▸ The task:
According to the passage on the Froude family, on what date did Margaret Froude die?
== Text segment
The kind relative, who was so ungraciously repaid for her goodness, was his aunt Miss Mary Spedding, the eldest of all her family, devoted to her only sister Margaret, and to that sister’s memory; the baby brother, who must have conceived of the wolf as a perseveringly disagreeable animal, was James Anthony Froude, then nearly two years old. A year later, on February 16, 1821, Margaret Froude breathed her lovely soul away, and was laid to rest next the south porch of Dartington Church, where her children’s feet passed in and out on Sunday mornings over the flagstones, between the first spring flowers. ‘The Froudes were eight in family,’ wrote Isaac Williams, on a happy visit long after. On the morrow of their bereavement, this was the junior roll-call in Robert Froude’s desolate Parsonage:

Richard Hurrell, aged not quite eighteen.
Robert Hurrell, aged sixteen years, ten months.
John Spedding, just fourteen.
Margaret, aged twelve years, nine months.
Phillis Jane, nearly eleven and a half.
William, aged ten years, three months.
Mary Isabella, not quite seven and a half.
James Anthony, under three.
====
== Dataset excerpts
Relaxed point defects in InAl3As4 (P-43m)

Each is one defect in a periodic cell, named by the atoms that it adds and removes. Nearby atoms may have rearranged, and its site needn't be the most stable one. Unless it was free, the lattice is the bulk crystal's, which may come from another functional.

Ge in place of one As atom (Al18As23GeIn6, charge +3, atomic moments summing to 1.1 μB), loosely relaxed in r2SCAN:
48
Lattice="-5.7798 -5.7798 5.7798 -5.7798 5.7798 5.7798 -5.7798 0 -11.5596" pbc="T T T"
As -7.296 -1.498 -9.994
As -7.338 1.474 -7.248
Al -8.576 -2.8 -5.933
In -5.745 0.007 -5.816
Al -8.69 2.876 -5.747
As -7.288 -1.526 -4.253
As -10.068 1.49 -4.287
Ge -9.814 -4.047 -4.017
Al -8.667 0.024 -2.907
Al -2.884 -0.018 -2.886
Al -11.522 2.879 -2.906
Al -5.766 2.854 -2.875
Al -11.75 -2.82 -2.827
As -10.016 -1.56 -1.56
As -13.035 1.488 -1.551
As -7.282 -4.25 -1.522
As -15.783 -1.48 -1.494
As -4.264 -1.507 -1.509
As -7.282 1.493 -1.511
As -10.049 4.233 -1.482
Al -8.672 -2.915 0.018
In -11.577 -0.014 -0.012
In -5.781 -0.013 -0.008
Al -8.632 2.863 0.013
As -10.052 -4.294 1.522
As -13.022 -1.555 1.483
As -7.299 -1.504 1.486
As -10.026 1.474 1.482
As -4.295 1.524 1.498
As -7.288 4.286 1.506
Al -5.796 -2.869 2.854
Al -8.655 -0.012 2.886
Al -2.932 0.028 2.879
Al -11.513 2.868 2.871
Al -5.798 2.903 2.894
Al -14.332 -0.149 2.974
As -10.056 -1.506 4.243
As -4.31 -1.49 4.246
As -7.306 -4.209 4.268
As -7.289 1.513 4.269
In -5.942 5.666 5.644
Al -8.721 -2.869 5.785
In -11.528 -0.047 5.788
In -5.794 0.009 5.767
Al -8.659 2.895 5.765
As -7.335 -1.469 7.254
As -10.078 1.542 7.265
Al -8.696 0.042 8.635

Ge in place of one As atom (Al36As47GeIn12, charge -1), relaxed in r2SCAN:
96
Lattice="5.7798 11.5596 5.7798 5.7798 5.7798 -11.5596 -5.7798 11.5596 -5.7798" pbc="T T T"
Ge 1.532 18.876 -15.805
Al 2.864 17.344 -14.472
Al -0.005 14.461 -14.45
Al 2.893 23.101 -14.444
As 4.274 13.066 -13.063
As 1.51 15.822 -13.054
As 4.27 18.841 -13.067
As 4.264 24.634 -13.074
Al 2.903 8.669 -11.56
In 5.781 11.547 -11.556
In 0.005 11.574 -11.558
Al 2.888 14.445 -11.556
Al -2.889 14.451 -11.55
In 0.001 17.355 -11.585
In 5.779 17.363 -11.557
Al 2.892 20.235 -11.569
In 5.777 23.136 -11.56
As -1.492 15.845 -10.064
As 4.28 15.837 -10.059
As 1.511 18.851 -10.055
As 4.279 21.619 -10.057
As 4.265 10.063 -10.044
As 1.515 13.071 -10.046
As 7.29 13.062 -10.047
As 7.296 18.845 -10.041
As 7.288 24.63 -10.049
Al 2.902 5.768 -8.668
Al 0.007 8.671 -8.667
Al 5.793 8.652 -8.685
Al -2.89 11.548 -8.656
Al 2.882 11.554 -8.668
Al 0.003 14.45 -8.677
Al 5.78 14.449 -8.668
Al 2.89 17.335 -8.672
Al 8.679 17.339 -8.659
Al 5.786 20.235 -8.669
Al 2.891 23.117 -8.667
As 4.25 7.305 -7.285
As 1.494 10.064 -7.27
As 7.269 10.07 -7.267
As -1.507 13.084 -7.307
As 4.264 13.072 -7.288
As 1.504 15.838 -7.285
As 7.284 15.832 -7.28
As 4.271 18.853 -7.293
As 1.503 21.618 -7.279
As 7.284 21.618 -7.278
As 4.268 24.631 -7.287
In 0 5.795 -5.774
Al -2.892 8.681 -5.782
Al 2.88 8.67 -5.774
In -0.028 11.575 -5.776
In 5.781 11.576 -5.77
Al -2.908 14.431 -5.764
Al 2.886 14.451 -5.775
Al 8.676 14.455 -5.766
In 0.007 17.356 -5.777
In 5.785 17.351 -5.78
Al 2.897 20.234 -5.775
In -5.72 11.628 -5.719
As 1.511 7.292 -4.262
As -1.497 10.043 -4.268
As 4.273 10.058 -4.274
As 1.502 13.071 -4.266
As 7.287 13.075 -4.26
As -1.49 15.85 -4.29
As 4.279 15.839 -4.276
As 10.06 15.84 -4.29
As 7.294 18.847 -4.268
As 1.518 18.854 -4.27
As 4.285 21.619 -4.278
Al -0.002 2.889 -2.874
Al -2.889 5.779 -2.888
Al 2.889 5.774 -2.895
Al 0 8.666 -2.888
Al 5.781 8.671 -2.89
Al 2.884 11.556 -2.887
Al -0.013 14.455 -2.885
Al 5.782 14.455 -2.881
Al 2.891 17.337 -2.886
Al 0.011 20.235 -2.882
As 1.514 4.283 -1.513
As 4.268 7.293 -1.514
As 1.499 10.057 -1.497
As 4.264 13.073 -1.507
As 1.501 15.838 -1.499
As 7.281 15.839 -1.493
As 4.27 18.851 -1.511
As 1.489 21.619 -1.498
Al 2.888 8.67 0.004
In 5.778 11.572 0.007
Al 2.888 14.455 0.009
As 4.277 10.053 1.505
As 7.29 13.067 1.516
As 4.28 15.839 1.505
As 4.272 13.056 4.273

Ge in place of one As atom (Al36As47GeIn12, atomic moments summing to 0.6 μB), relaxed in r2SCAN:
96
Lattice="5.7798 11.5596 5.7798 5.7798 5.7798 -11.5596 -5.7798 11.5596 -5.7798" pbc="T T T"
As 1.499 15.799 -13.056
As 4.252 24.612 -13.084
In 5.751 5.814 -11.561
Al 2.885 14.425 -11.563
In -0.012 17.337 -11.591
Al 2.872 20.209 -11.587
As 4.234 10.057 -10.073
As 1.503 13.058 -10.061
As -1.51 15.826 -10.081
As 4.273 15.822 -10.07
As 1.496 18.831 -10.069
As 7.28 18.837 -10.057
As 4.26 21.6 -10.081
As 7.275 24.611 -10.062
Al 5.701 8.618 -8.712
Al 2.862 11.544 -8.678
Al -0.001 14.448 -8.698
Al 5.77 14.435 -8.682
Al 2.88 17.32 -8.688
Al 8.655 17.32 -8.682
Al 5.762 20.218 -8.687
Al 2.878 23.095 -8.684
Al 8.655 23.098 -8.682
Al 5.775 25.993 -8.671
As 4.217 7.275 -7.284
As 1.479 10.045 -7.289
As 7.253 10.016 -7.325
As -1.501 13.063 -7.339
As 4.253 13.057 -7.306
As 1.493 15.829 -7.294
As 7.27 15.826 -7.29
As 4.252 18.838 -7.307
As 10.029 18.854 -7.307
As 1.486 21.604 -7.296
As 7.256 21.607 -7.298
As 4.25 24.615 -7.306
Al 2.86 8.663 -5.782
In 5.767 11.548 -5.808
In -0.031 11.56 -5.792
Al -2.913 14.415 -5.839
Al 2.874 14.436 -5.791
Al 8.659 14.44 -5.792
In -0.014 17.342 -5.79
In 5.762 17.341 -5.794
Al 2.876 20.219 -5.795
Al 8.64 20.226 -5.792
In 5.767 23.124 -5.79
As 1.497 7.275 -4.278
As -1.493 10.02 -4.282
As 4.266 10.045 -4.292
As 7.277 13.05 -4.287
As 1.494 13.052 -4.285
As -1.521 15.815 -4.307
As 4.263 15.825 -4.295
As 10.052 15.833 -4.274
As 1.5 18.841 -4.273
As 7.272 18.833 -4.281
As 4.266 21.6 -4.297
Ge -4.215 13.092 -4.233
Al 2.882 5.764 -2.916
Al -0.004 8.644 -2.894
Al 5.77 8.656 -2.908
Al -2.902 11.509 -2.903
Al 2.874 11.538 -2.903
Al -0.022 14.433 -2.908
Al 5.759 14.433 -2.906
Al 2.876 17.317 -2.899
Al 8.639 17.317 -2.889
Al -0.014 20.228 -2.89
Al 5.765 20.218 -2.901
Al 2.889 23.105 -2.908
As 1.495 4.278 -1.54
As -1.522 7.268 -1.521
As 4.257 7.279 -1.529
As 1.494 10.039 -1.509
As -1.517 13.047 -1.521
As 4.251 13.055 -1.526
As 1.484 15.82 -1.517
As 7.254 15.813 -1.512
As 4.252 18.836 -1.524
As 1.502 21.625 -1.492
In -0.013 5.759 -0.015
Al 2.881 8.655 -0.009
In -0.006 11.559 -0.012
In 5.767 11.561 -0.015
Al 2.873 14.436 -0.014
Al 8.654 14.436 -0.01
In -0.014 17.334 -0.014
In 5.764 17.34 -0.009
Al 2.885 20.216 0.001
As 1.496 7.271 1.494
As 4.269 10.048 1.493
As 7.276 13.053 1.498
As 4.26 15.825 1.484
Al 2.872 5.748 2.868
Al 5.77 14.446 2.87

V in place of one In atom (Al18As24In5V, charge +2), relaxed in r2SCAN:
48
Lattice="-5.7798 -5.7798 5.7798 -5.7798 5.7798 5.7798 -5.7798 0 -11.5596" pbc="T T T"
Al -8.671 0.065 -8.659
As -7.301 1.533 -7.253
Al -8.656 -2.886 -5.834
In -5.79 -0.006 -5.752
Al -8.675 2.908 -5.722
As -10.173 -4.377 -4.393
As -7.306 -1.537 -4.277
As -10.047 1.492 -4.273
Al -11.609 -2.887 -2.885
Al -8.659 -0.017 -2.886
Al -2.897 -0.038 -2.888
Al -11.494 2.907 -2.899
Al -5.781 2.873 -2.882
As -7.295 -4.281 -1.534
As -10.037 -1.548 -1.534
As -4.299 -1.495 -1.502
As -13.043 1.534 -1.541
As -7.289 1.495 -1.501
As -10.052 4.297 -1.495
Al -8.668 -2.922 -0.003
In -11.53 -0.005 -0.041
In -5.804 -0.007 0.029
Al -8.667 2.883 -0.002
As -1.387 -1.373 1.386
As -10.041 -4.28 1.528
As -13.035 -1.49 1.494
As -7.296 -1.547 1.526
As -10.047 1.495 1.494
As -4.299 1.534 1.535
As -7.282 4.301 1.486
Al -5.73 -2.888 2.879
Al -14.439 -0.038 2.88
Al -8.677 -0.018 2.878
Al -11.559 2.873 2.873
Al -5.844 2.909 2.892
As -10.028 -1.541 4.267
As -4.253 -1.495 4.252
As -7.29 1.492 4.267
As -7.167 -4.379 4.392
In -11.541 -0.007 5.74
Al -8.661 2.905 5.718
V -5.782 -5.766 5.782
Al -8.68 -2.885 5.831
In -5.775 0.01 5.773
As -7.3 -1.486 7.3
As -10.038 1.53 7.252
Al -8.665 0.064 8.651
As -10.179 -1.37 10.172

V in place of one In atom (Al18As24In5V, atomic moments summing to 1.8 μB), relaxed in r2SCAN:
48
Lattice="-5.7798 -5.7798 5.7798 -5.7798 5.7798 5.7798 -5.7798 0 -11.5596" pbc="T T T"
Al -8.656 0.01 -8.68
As -7.293 1.52 -7.278
Al -8.682 -2.902 -5.793
In -5.784 0 -5.778
Al -8.686 2.912 -5.777
As -10.122 -4.338 -4.346
As -7.296 -1.517 -4.281
As -10.05 1.504 -4.277
Al -11.567 -2.903 -2.909
Al -8.666 -0.003 -2.893
Al -2.875 0.001 -2.876
Al -11.55 2.913 -2.913
Al -5.779 2.886 -2.89
As -7.289 -4.278 -1.519
As -10.048 -1.522 -1.522
As -4.278 -1.503 -1.509
As -13.06 1.524 -1.527
As -7.282 1.498 -1.5
As -10.051 4.282 -1.507
Al -8.667 -2.899 -0.003
In -11.557 -0.002 -0.027
In -5.774 -0.002 0.017
Al -8.668 2.892 -0.002
As -1.442 -1.432 1.437
As -10.046 -4.277 1.512
As -13.055 -1.5 1.5
As -7.285 -1.52 1.514
As -10.054 1.499 1.495
As -4.277 1.524 1.522
As -7.284 4.284 1.499
Al -5.772 -2.905 2.903
Al -14.461 0.001 2.868
Al -8.669 -0.003 2.886
Al -11.56 2.887 2.882
Al -5.787 2.915 2.907
As -7.217 -4.339 4.343
As -10.039 -1.52 4.271
As -4.264 -1.501 4.262
As -7.287 1.505 4.271
V -5.781 -5.774 5.781
Al -8.654 -2.901 5.787
In -11.548 -0.002 5.767
In -5.778 0.002 5.774
Al -8.652 2.91 5.773
As -7.292 -1.496 7.291
As -10.045 1.518 7.274
Al -8.682 0.011 8.675
As -10.12 -1.429 10.121

V in place of one In atom (Al18As24In5V, charge -2, atomic moments summing to 2.8 μB), relaxed in r2SCAN:
48
Lattice="-5.7798 -5.7798 5.7798 -5.7798 5.7798 5.7798 -5.7798 0 -11.5596" pbc="T T T"
As -7.246 -1.425 -10.089
As -7.31 1.513 -7.294
Al -8.707 -2.948 -5.76
In -5.798 0.009 -5.804
Al -8.698 2.943 -5.818
As -10.093 -4.363 -4.312
As -7.297 -1.505 -4.287
As -10.063 1.533 -4.288
Al -11.537 -2.944 -2.928
Al -5.787 -2.876 -2.886
Al -14.455 -0.04 -2.883
Al -8.679 0.019 -2.91
Al -2.872 0.032 -2.885
Al -11.594 2.934 -2.916
As -7.272 -4.268 -1.488
As -10.053 -1.503 -1.523
As -4.267 -1.497 -1.517
As -13.068 1.503 -1.523
As -7.281 1.508 -1.508
As -10.049 4.277 -1.509
Al -8.666 -2.87 -0.001
In -11.568 -0.002 -0.018
In -5.764 0.003 0.008
Al -8.67 2.897 -0.002
As -10.066 -4.267 1.485
As -13.069 -1.494 1.51
As -7.277 -1.5 1.516
As -10.059 1.507 1.504
As -4.268 1.507 1.518
As -7.289 4.279 1.501
Al -11.554 -2.877 2.879
Al -5.797 -2.946 2.919
Al -14.464 0.033 2.879
Al -8.656 0.019 2.902
Al -2.882 -0.039 2.877
Al -5.746 2.937 2.912
As -7.24 -4.364 4.304
As -10.038 -1.509 4.277
As -4.278 -1.533 4.276
As -7.276 1.534 4.283
Al -8.627 -2.945 5.752
In -11.536 0.004 5.792
In -5.777 -0.017 5.773
Al -8.642 2.941 5.814
V -5.782 5.773 5.781
As -7.274 -1.528 7.275
As -10.027 1.508 7.287
As -10.096 -1.419 10.088

V in place of one In atom (Al18As24In5V, charge -4, atomic moments summing to 2.4 μB), relaxed in r2SCAN:
48
Lattice="-5.7798 -5.7798 5.7798 -5.7798 5.7798 5.7798 -5.7798 0 -11.5596" pbc="T T T"
As -7.316 1.514 -7.294
Al -8.704 -2.955 -5.757
In -5.799 0.01 -5.801
Al -8.7 2.95 -5.821
As -10.091 -4.379 -4.317
As -7.304 -1.502 -4.284
As -10.065 1.542 -4.289
Al -11.531 -2.955 -2.931
Al -5.787 -2.873 -2.89
Al -14.435 -0.038 -2.895
Al -8.683 0.027 -2.911
Al -2.88 0.033 -2.891
Al -11.593 2.942 -2.917
As -7.267 -4.261 -1.485
As -10.048 -1.508 -1.531
As -4.265 -1.498 -1.519
As -13.061 1.501 -1.523
As -7.286 1.513 -1.506
As -10.046 4.282 -1.512
Al -8.664 -2.865 0.002
In -11.558 -0.01 -0.017
In -5.773 -0.003 0.005
Al -8.673 2.897 -0.002
As -10.072 -4.26 1.485
As -13.07 -1.496 1.511
As -7.277 -1.504 1.526
As -1.485 -1.413 1.486
As -10.059 1.511 1.505
As -4.277 1.507 1.52
As -7.293 4.281 1.501
Al -5.798 -2.959 2.92
Al -11.557 -2.875 2.884
Al -14.454 0.034 2.883
Al -8.652 0.027 2.901
Al -2.9 -0.033 2.888
Al -5.747 2.947 2.915
As -7.237 -4.381 4.306
As -10.029 -1.51 4.271
As -4.282 -1.544 4.281
As -7.277 1.543 4.285
Al -8.626 -2.955 5.748
In -11.534 0 5.787
In -5.775 -0.017 5.77
Al -8.643 2.945 5.815
V -5.788 5.754 5.788
As -7.266 -1.539 7.268
As -10.022 1.505 7.286
As -10.084 -1.397 10.076

V in place of one In atom (Al18As24In5V, charge -3, atomic moments summing to 3 μB), relaxed in r2SCAN:
48
Lattice="-5.7798 -5.7798 5.7798 -5.7798 5.7798 5.7798 -5.7798 0 -11.5596" pbc="T T T"
As -7.284 1.5 -7.301
Al -8.716 -2.928 -5.751
In -5.769 0.014 -5.799
Al -8.702 2.913 -5.83
As -10.123 -4.329 -4.337
As -7.283 -1.49 -4.285
As -10.062 1.519 -4.284
As -13.007 4.328 -4.33
Al -11.536 -2.924 -2.935
Al -5.783 -2.872 -2.886
Al -8.678 0.02 -2.904
Al -11.604 2.917 -2.923
Al -2.837 0.04 -2.846
As -7.294 -4.262 -1.506
As -10.059 -1.492 -1.511
As -4.249 -1.512 -1.512
As -13.085 1.503 -1.507
As -7.275 1.511 -1.503
As -10.049 4.271 -1.521
Al -8.666 -2.86 0.001
In -11.585 -0.002 -0.01
In -5.75 -0.003 -0.005
Al -8.669 2.898 -0.002
As -10.045 -4.262 1.505
As -13.085 -1.507 1.502
As -7.271 -1.489 1.509
As -10.066 1.511 1.499
As -4.257 1.501 1.5
As -7.286 4.273 1.512
Al -14.498 0.04 2.84
Al -2.85 -0.044 2.847
Al -11.559 -2.873 2.878
Al -5.801 -2.93 2.934
Al -8.659 0.022 2.896
Al -5.739 2.911 2.914
As -7.218 -4.328 4.339
As -10.055 -1.491 4.274
As -4.262 -1.517 4.263
As -7.279 1.519 4.283
As -4.322 4.313 4.314
Al -8.625 -2.921 5.748
In -11.562 0.014 5.788
In -5.775 -0.031 5.773
Al -8.635 2.917 5.829
V -5.769 5.754 5.769
As -7.29 -1.51 7.289
As -10.053 1.5 7.298
Al -8.708 -0.043 8.706

V in place of one In atom (Al18As24In5V, charge -1, atomic moments summing to 2.4 μB), relaxed in r2SCAN:
48
Lattice="-5.7798 -5.7798 5.7798 -5.7798 5.7798 5.7798 -5.7798 0 -11.5596" pbc="T T T"
As -7.285 1.515 -7.291
Al -8.699 -2.919 -5.769
In -5.78 0.003 -5.791
Al -8.674 2.921 -5.809
As -10.133 -4.353 -4.374
As -13.05 -1.512 -4.287
As -7.291 -1.504 -4.286
As -10.056 1.531 -4.285
Al -11.537 -2.927 -2.934
Al -5.783 -2.881 -2.894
====
▸ Finished exercise:
February 16, 1821